Today I am highlighting a lesser know Texas native snapdragon vine, Maurandya antirrhiniflora. It belongs to the Scrophulariaceae family, like the common garden snapdragon. You might have guessed that from the species name being similar to antirrhinum, commonly used for snapdragons. Last year I tried to grow snapdragon vine on the trellis outside my kitchen patio. After a great start it failed miserably, but it did leave behind seeds which have germinated in several places in the garden.
It seems the vine would like to grow the way it wants to, which is by sprawling across the ground and entwining its petioles around anything in its path. Here it is prettying up the oregano. It is a delicate vine and once it has coiled its petioles around a stem there is no letting go.
A second plant I am now training onto an arched bamboo trellis, although it doesn't help to twist its stem around because that is not its method of climbing.
As I mentioned earlier it is the petiole stem that does the twisting and support as opposed to the stem itself. As a temporary hold I taped the stem to the bamboo using velcro garden tape. In the wild the flowers can be found in all shades of purple to an infrequent white.

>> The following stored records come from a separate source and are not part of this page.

Surrogate-model predictions for possibly hypothetical materials (not simulated directly).

Pd4Ir3Pt2 in No. 12 by ML-DFT (r2SCAN) → ε″ (interband, 1 eV) 82
TiIn3NiPt7 in No. 123 by ML-DFT (r2SCAN) → real permittivity ε′ at 633 nm -2.5
Sr14Sn3As12 in No. 146 by ML-r²SCAN+rVV10 → m_e* (∥ ab) 3.4 m_e
SrZn10Rh30 in Amm2 by ML-DFT (r2SCAN) → C33 293 GPa
CsPaN2 in No. 166 by ML-r²SCAN + spin-orbit coupling → magnitude of the conduction-band spin splitting 0.0 meV
LuMn3Co4Ge7 in P63/mmc by ML-DFT (r2SCAN) → transverse sound velocity 3.13 km/s
SrCaPF in No. 129 by ML-r²SCAN+rVV10 shifted to the HSE06 gap → optical birefringence (λ → ∞) 0.119
Ti2Pd9Bi in No. 123 by ML-DFT (r2SCAN) → E_coh with spin-orbit coupling 4.51 eV per atom
Ti2MnGa5 in No. 123 by ML-DFT (r2SCAN) → product of resistivity and electron mean free path along the most favourable axis 16.2 ×10⁻¹⁶ Ω m²
CaFe2(P2O7)2 in C2/c, at 300 K by ML-r²SCAN+U → lattice thermal conductivity 2.42 W/mK
amorphous As36Sb29Te20Se15 by ML-r²SCAN+rVV10 (remark: a learned potential made the glass) → mean number of nearest neighbours 2.7
Y2U2PdPt7Rh in No. 55 by ML-DFT (r2SCAN) → C_abs/V of a small sphere in water (400–700 nm) 12.2 μm²/μm³
amorphous 85.1WO3-14.9Lu2O3 (mol%) by ML-r²SCAN with HSE06's shift (remark: a learned potential made the glass; this method failed a lab check) → n at 633 nm 1.876
Ti5Ga4 in No. 193 by ML-DFT (r2SCAN) → T_lum (film thickness 10 nm) 25.5 %
Ca6Sc2GaCo2 in No. 216 by ML-DFT (r2SCAN) → ρ_0 × λ 42.3 ×10⁻¹⁶ Ω m²
Fr2TlGaF6 in No. 225 by ML-DFT (r2SCAN) → r2SCAN gap without SOC 5.35 eV
ordered MgSi0.25Ge0.75RuRh in No. 88 by ML-DFT (r2SCAN) → ε″ (interband, 0.5 eV) 44.3
BaNd2Se4 in No. 63, at 300 K by ML-DFT (r2SCAN) → lattice thermal conductivity 1.62 W/mK
Mg2RhCuGa in No. 11 by ML-DFT (r2SCAN) → imaginary relative permittivity (2nk) at 633 nm 14.7
Ir2RuCo in No. 123 by ML-DFT (r2SCAN) → density of states at the Fermi level with spin-orbit coupling 0.90 per eV per atom
LiSmGe in No. 189 by ML-DFT (r2SCAN) → solar energy absorption of an opaque layer 52.3 %
CaSn(H2PO2)6 in No. 148 by ML-r²SCAN+rVV10 and r²SCAN → total IR intensity 13375 km/mol
O4Rh2NiZn in No. 187 by ML-r²SCAN+rVV10 → volume 10.5 Å^3/atom
AuCo4Ge6 in No. 121 by ML-DFT (r2SCAN) → C33 291 GPa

Learned estimates of DFT results for known or invented materials (not calculations).

ML-r²SCAN gives orthorhombic AlPt₂Y₆ (space group #71) a states at Fermi level of 0.8 per eV per atom.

At the ML-HSE06 level, monoclinic CaO₂RbSSc (C2/c, #15) shows a birefringence δ of 0.127.

According to ML-HSE06, CaGaSnH (P3m1) has a birefringence δ of 0.622.

According to ML-r²SCAN and r²SCAN+rVV10, hexagonal AlCoGd₃S₇ (P6₃, #173) has a birefringence δ of 0.067.

At the ML-r2SCAN level, ScC10N9 (Cm) shows a birefringence δ of 0.170.

At the ML-r²SCAN+U+rVV10 and HSE06 level, monoclinic Cd₃Cl₂₈MnPd₂W₄ (Cc, #9) shows a birefringence δ of 0.167.

At the ML-HSE06 level, MgZnSeS (Cmmm) shows a birefringence δ of 0.075.

At the ML-r²SCANh, of the electrons alone, at long wavelengths level, TbHP4O12 (P21/c) shows a birefringence δ of 0.023.

According to ML-HSE06, monoclinic BaGaS₄Y (P2₁/m, #11) has a birefringence δ of 0.093.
# Machine-learning estimates for real and hypothetical materials (not first-principles results)

Calculations on Sc(YO3)3·6H2O in C2/c, monoclinic with ML-r2SCAN+rVV10 yield an average electron effective mass of 2.63 m_0.
With ML-r²SCAN, we obtain for Sc3Ir2Ge3 in P-62m, hexagonal an estimated electronic band gap of 0.00 eV.
Calculations on a-Al-Si-Sc-La-O-N (cation ratio Al:Si:Sc:La = 38:34:17:11, N/(N+O) = 0.11) with an ML model of a learned potential yield a mass density ρm of 3.38 g cm⁻³.
Calculations on a bilayer of LiI(H2O)2 with ML-r2SCAN+rVV10 (remark: this method failed a lab check) yield a W_sep of 0.346 J m-2.
Calculations on Fr5RbH6 in C2/m, monoclinic with ML-r2SCAN+rVV10 yield an enthalpy of formation of -0.21 eV/atom.
With ML-r2SCAN+rVV10, we obtain for TaHO2 in R3m, rhombohedral (remark: without LO-TO splitting) a highest phonon wavenumber at q = 0 (without LO–TO splitting) of 2029 cm⁻¹.
Calculations on K9La2Y4Bi3S18 in P31 with ML-r2SCAN+rVV10 yield an elastic shear modulus of 26.0 GPa.
Calculations on ZrV2O6 in Cm, monoclinic with ML-r2SCAN+U and HSE06 yield a static relative permittivity of 30.0.
Calculations on NZn7Co5 in Imm2, orthorhombic with ML-r²SCAN yield an estimated electronic band gap of 0.00 eV.
Calculations on Au(001) on Ta2O5(110) (B-type pentoxide structure) with ML-r2SCAN+rVV10 with HSE06 band edges yield a Schottky barrier height for electrons of 2.53 eV.
With ML-r²SCAN, we obtain for Zr3Ti3Ag16Al7 in P4/mmm, tetragonal an enthalpy of formation of -0.17 eV/atom.
With an ML model of a dielectric-dependent hybrid with spin–orbit coupling, we obtain for the β-In0.25Ga1.75O3/β-Al1.25Ga0.75O3 heterojunction (substrate: β-AlGaO3(010)) (remark: this method failed a lab check) a valence-band edge of β-In0.25Ga1.75O3 above that of β-Al1.25Ga0.75O3 of 0.09 eV.
Calculations on the Ca4YS5(001) surface in I4/mmm, tetragonal with ML-RPBE yield an OOH adsorption energy using the revised PBE functional of Hammer, Hansen and Nørskov of 2.42 eV.
Calculations on Mg2Pt4Ga3Y in P-4m2, tetragonal with ML-r²SCAN yield an enthalpy of formation of -0.89 eV/atom.
With ML-HSE06 with spin–orbit coupling, we obtain for In0.3125Ga0.6875As0.375Sb0.625/In0.1875Ga0.8125As0.25Sb0.75 on GaSb(110) (remark: this method failed a lab check) a conduction-band edge of In0.1875Ga0.8125As0.25Sb0.75 above that of In0.3125Ga0.6875As0.375Sb0.625 of 0.11 eV.
With ML-r²SCAN, we obtain for a single Ir ↔ Sb site swap in Ba3SbIr2O9 in P6_3/mmc, hexagonal (charge: 0) a formation energy of a pair of neighbouring anti-site defects of 0.21 eV.
Calculations on S hopping between interstitial positions in cadmium sulphide (CdS) in P6_3mc, hexagonal (path: the easiest) with ML-r2SCAN+rVV10 on a learned potential's paths yield a diffusion barrier of 0.46 eV.
With ML-r²SCAN, we obtain for DyCuGe in P63mc an enthalpy of formation of -0.77 eV/atom.
With ML-HSE06 with spin–orbit coupling, we obtain for Al0.5Ga0.5As0.5P0.5/Si0.5Ge0.5 on Si(110) (remark: this method failed a lab check) a valence-band edge of Al0.5Ga0.5As0.5P0.5 above that of Si0.5Ge0.5 of -0.65 eV.
Calculations on Ce3Zn8Si in R3m, rhombohedral with ML-r²SCAN yield an enthalpy of formation of -0.31 eV/atom.
With ML-r²SCAN, we obtain for a neutral S vacancy in CuCdTiS3 in Cm, monoclinic (sulfur-rich environment) a defect formation enthalpy ΔHf of 2.98 eV.
Calculations on the In0.1875Al0.125Ga0.6875As0.8125P0.1875/Zn0.6875Cd0.3125S heterojunction (substrate: AlAs(001)) with ML-HSE06 with spin–orbit coupling (remark: this method failed a lab check) yield a valence-band edge of In0.1875Al0.125Ga0.6875As0.8125P0.1875 above that of Zn0.6875Cd0.3125S of 1.30 eV.
With ML-r2SCAN+rVV10, we obtain for a neutral Ag vacancy in Ag2HgSnS4 in Pmn2_1, orthorhombic (silver-rich environment) a defect formation enthalpy ΔHf of 0.80 eV.
With ML-r2SCAN+U, we obtain for molybdenum pentafluoride (MoF5) in C2/c, monoclinic an enthalpy of formation of -2.59 eV/atom.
{"formula": "LaVO4", "sg": "P2/c", "xc": "ML-DD-RSH-CAM", "estimated VBM–CBM gap [eV]": 5.31}
{"formula": "BaYBSe4", "sg": "P21/m, #11", "xc": "ML-HSE06", "estimated VBM–CBM gap [eV]": 2.14}
{"formula": "Si10Sn3Ir9Pd3Au3", "sg": "P4/mmm, #123", "xc": "ML-HSE06", "estimated VBM–CBM gap [eV]": 0.00}
{"formula": "TmGe4C4N", "sg": "Cmc21, #36", "xc": "ML-HSE06", "remark": "4f levels left out", "estimated VBM–CBM gap [eV]": 2.31}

- cubic GaSb(110)/rhombohedral Al<sub>2</sub>O<sub>3</sub>(01-12) junction, coincidence cell 2: ML-r²SCAN+rVV10 (remark: this method failed a lab check) separation work 0.46 J/m2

The first time I saw this plant growing was in the garden of Pam Penick. It was twining its way up some fine wire twisted around the pole of her dovecote. This dovecote now resides in my garden but I have not been successful in getting the vine to twine up the existing wire. Maybe next year I will have success.
I shall be saving seeds this year in an attempt to ensure it grows in a more suitable place next year but undoubtedly it will show up in lots of other places too.